The temperature uncertainty for all measurements with the thermometer is ± 0.02 degrees C in each case, with the range being 0.04.
For example, the percentage uncertainty for the temperature rise of 21 degrees is 0.02/21 x 100, which equals 0.09% for percentage uncertainty, but you must double this because the uncertainty is ± 0.02 degrees, so the overall percentage uncertainty for this one measurement is 0.18%. All of the other percentage uncertainties for the thermometer would be similar since the temperature rises were relatively close.
The percentage uncertainty for the average mass of Methanol is 0.008 / 0.804 x 100, which equals a 1.00% uncertainty.
The percentage uncertainty for the average mass of Ethanol is 0.008 / 0.594 x 100, which equals a 1.35% uncertainty.
The percentage uncertainty for the average mass of Propan-1-ol is 0.008 / 0.514 x 100, which equals a 1.56% uncertainty.
The percentage uncertainty for the average mass of
Butan-1-ol is 0.008 / 0.477 x 100, which equals a 1.68% uncertainty.

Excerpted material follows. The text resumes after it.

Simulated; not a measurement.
{"formula": "BaSi6N8", "space_group": "Imm2", "property": "dielectric response", "method": {"name": "r²SCAN perturbation theory, at 0 K", "program": "dft", "known_error": "In our tests against measurements, in r²SCAN, electronic permittivities of main-group and closed-shell compounds were typically 4% too high (65 crystals), and static ones under 20 were 4% off (85, mostly measured at room temperature)."}, "notes": ["The indices and the reflectance, at normal incidence, hold well below the gap and above the vibrations, and the polarisability is by Clausius and Mossotti's relation. A single permittivity is a mean over directions, and the single index and the reflectance follow from the mean electronic permittivity. The principal indices are listed lowest first, and the birefringence is their spread.", "Tensors have x along a and y in the plane of a and b, and a Born tensor is that of the atom at its site's listed position, with a row for each direction of the field. An element's sites are numbered in the structure's order.", "The listed frequencies are harmonic, at Γ and transverse, with each degenerate set given once. Stability away from Γ wasn't calculated.", "The static permittivity is for a cell that keeps its shape, so it leaves out any part from a piezoelectric strain.", "The remaining notes are on the crystal's structure and ground state.", "The gap in r²SCAN is typically 20 to 30% too narrow, by our tests."], "caution": "Some of these results are doubtful; see the notes after them.", "values": {"static_permittivity": 10.7, "electronic_permittivity": 4.43, "ionic_permittivity": 6.24, "refractive_index": 2.1, "principal_refractive_indices": [2.08, 2.102, 2.13], "birefringence": 0.05, "reflectance_below_the_gap": 0.127, "electronic_polarisability_Å3_per_formula_unit": 22.9, "static_permittivity_tensor": [[10.7, 0, 0], [0, 10.2, 0], [0, 0, 11.1]], "electronic_permittivity_tensor": [[4.33, 0, 0], [0, 4.42, 0], [0, 0, 4.54]], "born_charges_e": [{"site": "Ba", "mean": 2.83, "tensor": [[2.98, 0, 0], [0, 2.69, 0], [0, 0, 2.83]]}, {"site": "Si1", "mean": 2.65, "tensor": [[2.91, 0, 0], [0, 2.29, -0.23], [0, -0.18, 2.77]]}, {"site": "Si2", "mean": 3.26, "tensor": [[3.04, -0.25, 0.03], [-0.19, 3.48, -0.02], [-0.07, 0.04, 3.25]]}, {"site": "N1", "mean": -2.61, "tensor": [[-2.18, 0, 0.17], [0, -3.47, 0], [0.1, 0, -2.19]]}, {"site": "N2", "mean": -2.64, "tensor": [[-3.07, 0, 0], [0, -2.04, -0.31], [0, -0.32, -2.8]]}, {"site": "N3", "mean": -2.67, "tensor": [[-2.62, 0.84, -0.11], [0.79, -2.54, -0.3], [-0.22, -0.12, -2.85]]}], "infrared_active_frequencies_cm-1": [94, 99, 104, 239, 285, 300, 317, 331, 332, 407, 418, 438, 452, 463, 485, 491, 587, 590, 626, 627, 666, 711, 780, 810, 834, 852, 869, 903, 909, 934, 942, 945, 1104], "permittivity_that_each_adds": [0.94, 1.01, 0.8, 0.16, 0.0, 0.05, 0.11, 0.35, 0.0, 0.09, 0.0, 0.13, 0.13, 0.22, 0.01, 0.06, 0.13, 0.22, 0.0, 0.0, 0.01, 0.09, 0.04, 0.12, 0.61, 0.63, 0.01, 0.01, 0.0, 0.19, 0.0, 0.0, 0.15], "other_optical_frequencies_cm-1": [284, 335, 365, 390, 519, 831, 855, 950, 1138], "highest_polar_longitudinal_frequency_cm-1": 1191}, "structure": {"cell": {"a": 7.938, "b": 9.356, "c": 4.841}, "sites": [["Ba", "2a", 0, 0, 0], ["Si", "4d", 0, 0.3715, 0.4835], ["Si", "8e", 0.2011, 0.3392, 0.9884], ["N", "4c", 0.2154, 0, 0.5445], ["N", "4d", 0, 0.3176, 0.1386], ["N", "8e", 0.1794, 0.2982, 0.6371]], "relaxed_in": "r²SCAN", "starting_structure": "a calculated one from the Materials Project"}, "ground_state": {"method": "r²SCAN", "program": "dft", "energy_above_hull_meV_per_atom": 0, "magnetic_order": "none"}, "notes_on_the_results": {"notes": ["The k-mesh may be coarse for the vibrations. It wasn't refined further, since a small error in their forces would change the static permittivity by under 4%.", "Of the 6.24 that the ions add to the mean permittivity, 1.01 comes from the vibration at 99 cm⁻¹ (kinetic energy 66% Ba, 19% Si and 15% N), 0.94 from that at 94 cm⁻¹ (66% Ba, 19% Si and 14% N) and 0.80 from that at 104 cm⁻¹ (67% Ba, 19% Si and 14% N). The polar vibrations' mean frequency, weighted by what each adds and taken over inverse squares, is 145 cm⁻¹.", "The lowest optical vibration's kinetic energy is 66% Ba, 19% Si and 14% N, and the highest one's 80% N and 20% Si."]}, "run_times": {"this_property": ["r²SCAN DFPT Γ-point phonons, permittivity and Born charges with their ground state (15 atoms, 45 k-points, 45-point k-mesh for the density and further k-points of its own for the field's response): 22 s on 16 vCPUs (AMD EPYC)."]}}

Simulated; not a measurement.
{"formula": "YMg2Cu9", "space_group": "P6_3/mmc", "property": "relaxed structure and formation energy", "method": {"name": "r²SCAN", "program": "dft", "known_error": "On alloys and other crystals with few anions or none in our tests, it missed measured formation enthalpies by 0.05 eV per atom and volumes by 1.5% on average. Its competing phases and elements may have used one too. Put on one zero, their energies agreed within 0.13 meV per atom in nine of ten, but about one magnetic run in fifty ended in another state."}, "notes": ["A learned potential took the relaxation's first steps, and DFT finished it. No distortion of lower symmetry was looked for, except any that an order of spins or orbitals brings, so the crystal may be unstable against one.", "The hull is built from a list of measured and predicted phases of these elements, in the same method. Most of those were relaxed by a learned potential and then loosely by DFT, which in a few left the potential's cell as it was.", "In our tests the cohesive energies of 22 transition metals missed by 0.4 eV per atom on average, and a compound carries its elements' errors in proportion.", "The states at the Fermi level are averaged over about 0.1 eV.", "A label such as Cu1 counts that element's sites, in the structure's order.", "The formation energy is relative to hcp Y (ferromagnetic in r²SCAN, unlike the real metal; the moments lower it by about 40 meV per atom), hcp Mg and fcc Cu.", "Our list of phases has no other structure of this formula, so none was compared."], "values": {"formation_energy_eV_per_atom": -0.169, "energy_above_hull_meV_per_atom": 0, "cohesive_energy_eV_per_atom": 3.72, "band_gap_eV": 0.0, "states_at_fermi_level_per_eV_per_atom": 0.39, "unenhanced_sommerfeld_coefficient_mJ_per_K2_per_mol_of_atoms": 0.91, "density_g_per_cm3": 6.89, "volume_Å3_per_atom": 14.25, "magnetic_order": "none", "dimensions_of_bonding": 3, "is_polar": false, "nearest_neighbours_Å": {"Cu–Cu": 2.45, "Mg–Cu": 2.87, "Y–Cu": 2.87}, "neighbours": {"Y": "18 Cu (6 at 2.87 and 12 at 3.21 Å) and 2 Mg at 3.48 Å", "Mg": "12 Cu (3 at 2.87, 6 at 2.88 and 3 at 2.91 Å), 3 Mg at 3.05 Å and 1 Y at 3.48 Å", "Cu1": "6 Cu at 2.45 Å and 6 Mg at 2.91 Å [icosahedron]", "Cu2": "9 Cu (6 at 2.49 and 3 at 2.87 Å) and 3 Y at 2.87 Å", "Cu3": "9 Cu (6 at 2.48 and 3 at 2.87 Å) and 3 Y at 2.87 Å", "Cu4": "7 Cu at 2.45 to 2.50 Å, 3 Mg (1 at 2.87 and 2 at 2.88 Å) and 2 Y at 3.21 Å [icosahedron]"}, "lowest_mixture_of_other_formulas": [{"formula": "MgCu2", "space_group": "Fd-3m", "share_of_atoms": 0.5, "formation_energy_eV_per_atom": -0.126, "structure_is_from": "the Materials Project"}, {"formula": "YCu5", "space_group": "P6/mmm", "share_of_atoms": 0.5, "formation_energy_eV_per_atom": -0.194, "structure_is_from": "the Materials Project"}], "energy_above_that_mixture_meV_per_atom": -9}, "measured": ["The measured Debye temperature is about 320 K, by heat capacity, on a single crystal (Kong et al., arXiv:1608.04310, 2016).", "The measured Sommerfeld coefficient is about 15 mJ/K² per mole of formula units, below 9 K, from the specific heat, on a single crystal (Kong et al., arXiv:1608.04310, 2016).", "Measured: Sommerfeld coefficient 1.25 mJ/(K² mol of atoms) (roughly, below 9 K, from the specific heat, on a single crystal)."], "structure": {"cell": {"a": 4.965, "c": 16.014}, "sites": [["Y", "2c", "1/3", "2/3", 0.25], ["Mg", "4f", "1/3", "2/3", 0.0324], ["Cu", "2a", 0, 0, 0], ["Cu", "2b", 0, 0, 0.25], ["Cu", "2d", "1/3", "2/3", 0.75], ["Cu", "12k", 0.1678, 0.3356, 0.6234]], "relaxed_in": "r²SCAN", "before_relaxation": {"source": "a calculated one from the Materials Project", "space_group": "P6_3/mmc", "cell": {"a": 4.962, "c": 16.041}, "sites": [["Y", "2c", "1/3", "2/3", 0.25], ["Mg", "4f", "1/3", "2/3", 0.0321], ["Cu", "2a", 0, 0, 0], ["Cu", "2b", 0, 0, 0.25], ["Cu", "2d", "1/3", "2/3", 0.75], ["Cu", "12k", 0.1678, 0.3356, 0.6233]]}}, "notes_on_the_results": {"notes": ["The relaxed crystal is itself among the listed phases, one from the Materials Project, and the Materials Project or the COD lists a sample in its space group.", "No lower state came from starting with parallel spins."]}, "run_times": {"relaxation_and_ground_state": ["r²SCAN single point, 3 runs (24 atoms): from 26 s (147 k-points, light settings) to 55 s (147 k-points, spin-polarised, light settings) on 4 vCPUs (Intel Xeon), summing to 2.2 min.", "r²SCAN single point, 2 runs (24 atoms): 9 s (147 k-points, spin-polarised, light settings) and 17 s (400 k-points) on 16 vCPUs (AMD EPYC).", "r²SCAN relaxation (24 atoms, 192 k-points, 4 steps): 1.7 min on 4 vCPUs (AMD EPYC 7R32).", "r²SCAN relaxation (24 atoms, 400 k-points, 5 steps): 4 s on one H100 GPU.", "r²SCAN single point with band energies (24 atoms, 192 k-points, bands at 78 k-points): 58 s on 4 vCPUs (Intel Xeon 6975P-C).", "Together these used 27 vCPU-minutes and 4 s of an H100."]}}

Together, the percentage uncertainty for all of the average masses of the fuels, the measuring cylinder, and the thermometer readings (12 x 0.18 (not exact though)) is 8.25%. This would only affect the results in a minor way, but this in combination with other sources of error that can’t be measured add up to make my personal results less dependent.

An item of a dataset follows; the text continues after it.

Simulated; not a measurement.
{"formula": "Ca5As4P4", "space_group": "C2/m", "property": "relaxed structure and formation energy", "method": {"name": "r²SCAN", "program": "dft", "known_error": "On compounds other than oxides and halides in our tests, it missed measured formation enthalpies by 0.06 eV per atom and volumes by 1.6% on average. Its competing phases and elements may have used one too. Put on one zero, their energies agreed within 0.13 meV per atom in nine of ten, but about one magnetic run in fifty ended in another state."}, "notes": ["A learned potential took the relaxation's first steps, and DFT finished it. No distortion of lower symmetry was looked for, except any that an order of spins or orbitals brings, so the crystal may be unstable against one.", "The hull is built from a list of measured and predicted phases of these elements, in the same method. Most of those were relaxed by a learned potential and then loosely by DFT, which in a few left the potential's cell as it was.", "A label such as Ca1 counts that element's sites, in the structure's order.", "The formation energy is relative to fcc Ca, black As (not its usual form) and black P (measured enthalpies usually start from red P or else from white P, which lies higher).", "Our list of phases has no other structure of this formula, so none was compared.", "The gap in r²SCAN is typically 20 to 30% too narrow, by our tests."], "values": {"formation_energy_eV_per_atom": -1.048, "energy_above_hull_meV_per_atom": 0, "cohesive_energy_eV_per_atom": 3.77, "band_gap_eV": 1.27, "gap_is_direct": false, "least_direct_gap_eV": 1.31, "density_g_per_cm3": 3.34, "volume_Å3_per_atom": 23.88, "magnetic_order": "none", "dimensions_of_bonding": 3, "is_polar": false, "nearest_neighbours_Å": {"P–P": 2.15, "As–P": 2.29, "Ca–As": 2.95, "Ca–P": 2.95}, "neighbours": {"Ca1": "4 As at 2.95 Å and 2 P at 3.20 Å [2 more P at 3.42 Å]", "Ca2": "2 P at 2.95 Å and 4 As (2 at 2.96 and 2 at 3.09 Å) [CaP₂As₄ octahedron, angles 78 to 97°; 2 more P at 3.41 Å]", "Ca3": "2 P at 2.97 Å and 4 As (2 at 3.00 and 2 at 3.02 Å) [CaP₂As₄ octahedron, angles 85 to 97°]", "As": "1 P at 2.29 Å and 5 Ca at 2.95 to 3.09 Å", "P1": "1 P at 2.15 Å and 5 Ca (2 at 2.95, 2 at 2.97 and 1 at 3.20 Å)", "P2": "2 P at 2.15 and 2.33 Å and 2 As at 2.29 Å"}, "shortest_distances_of_other_pairs_Å": {"Ca–Ca": 3.95}, "lowest_mixture_of_other_formulas": [{"formula": "Ca5P8", "space_group": "C2/m", "share_of_atoms": 0.5, "formation_energy_eV_per_atom": -1.081, "structure_is_from": "the Materials Project"}, {"formula": "CaAs", "space_group": "P-62m", "share_of_atoms": 0.269, "formation_energy_eV_per_atom": -1.288, "structure_is_from": "the Materials Project"}, {"formula": "CaAs3", "space_group": "P-1", "share_of_atoms": 0.231, "formation_energy_eV_per_atom": -0.675, "structure_is_from": "the Materials Project"}], "energy_above_that_mixture_meV_per_atom": -5}, "structure": {"cell": {"a": 7.038, "b": 12.196, "c": 7.623, "beta": 108.37}, "sites": [["Ca", "2a", 0, 0, 0], ["Ca", "4g", 0, 0.3297, 0], ["Ca", "4h", 0, 0.1619, 0.5], ["As", "8j", 0.2349, 0.3439, 0.7406], ["P", "4i", 0.279, 0, 0.7402], ["P", "4i", 0.454, 0, 0.3394]], "relaxed_in": "r²SCAN", "before_relaxation": {"source": "a calculated one, made by putting other elements into a structure from the Materials Project or the Crystallography Open Database and relaxing it with the learned potential PET-OMat", "space_group": "C2/m", "cell": {"a": 7.065, "b": 12.223, "c": 7.681, "beta": 108.2}, "sites": [["Ca", "2a", 0, 0, 0], ["Ca", "4g", 0, 0.3312, 0], ["Ca", "4h", 0, 0.1611, 0.5], ["As", "8j", 0.2362, 0.3425, 0.7414], ["P", "4i", 0.2777, 0, 0.7406], ["P", "4i", 0.4537, 0, 0.3385]]}}, "notes_on_the_results": {"notes": ["No moments survive from a start with parallel spins.", "The band gap is indirect, from a point near k = (0.67, 0, −0.27) to a point near k = (0.67, 0, −0.53). At their nearest, the two edges' k-points lie 0.22 Å⁻¹ apart. The least direct gap lies at a point near k = (0.67, 0, −0.4). Here k is in the reciprocal axes of the conventional cell."]}, "run_times": {"relaxation_and_ground_state": ["The learned potential PET-MAD, first guess at the structure, which DFT may not use (13 atoms): 11 s on 4 vCPUs (Intel Xeon).", "r²SCAN single point, 2 runs (13 atoms): 20 s (32 k-points, spin-polarised) and 28 s (135 k-points) on 4 vCPUs (AMD EPYC).", "r²SCAN relaxation (13 atoms, 32 k-points, 5 steps): 9 s on 16 vCPUs (AMD EPYC).", "r²SCAN single point with band energies (13 atoms, 40 k-points, bands at 78 k-points): 13 s on 16 vCPUs (AMD EPYC).", "r²SCAN single point with band energies (13 atoms, 40 k-points, bands at 27 k-points): 19 s on 4 vCPUs (AMD EPYC).", "Together these used 11 vCPU-minutes."]}}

The sources of error in this experiment lay in the measurements and the effectiveness of carrying out the correct methods. For instance, the percentage error affects your experiment by making results both larger and smaller, but also it is hard to put the flame out at the exact right amount of time, so obviously, more fuel is burned than what is exactly required in this experiment.
The main sources of error that would affect my results the most is heat loss and an incomplete combustion of the fuel. Heat loss is a main source of error because all the heat is not transferred into the water; it escapes out into the environment. This happens because the water in the aluminium can isn’t covered, so heat escapes from the top of this. Heat can also stay in the can itself and escape along the outside of the can into the environment. Incomplete combustion is also a main source of error because the flame was yellow (rather than blue showing complete combustion). The spirit burner wasn’t getting enough oxygen to achieve complete combustion and some of the fuel was not converted into the purest form of carbon dioxide and water (both in the form of gases). This affects my result because obviously not all the fuel that was used in the experiment was completely converted, which if they had been, it would produce more heat
Overall, I think my results were as precise as they could be in the conditions that the equipment allowed. My results seem to be pretty close together, and therefore I think they are precise, but they are not accurate because they are not spot-on due to the conditions that I was able to use.
Procedure Assessment
To make the procedure more accurate and to improve my results, the best solution would be to use alternative apparatus, such as using a balance that goes more than two decimal places,
you could also use a different form of the draught shielding and metal calorimeter, or you could use a more accurate thermometer with more increments on it. A different form of apparatus looks like this:
Using a different balance with more decimal places would improve my results by making them more accurate because it would give a more specific measurement. Using the particular different form of apparatus would improve my results because it would keep the draft away from the water because it is surrounded by glass. It also keeps heat from escaping the water as well as evaporation because there is a tube allowing the hot air or exhaust to escape through the top. Also, the coil through the water allows the heat to go throughout the whole of the water and spread throughout it. Lastly, using a different thermometer with more increment would be more specific in its measurement because it will be able to go further than one half increments.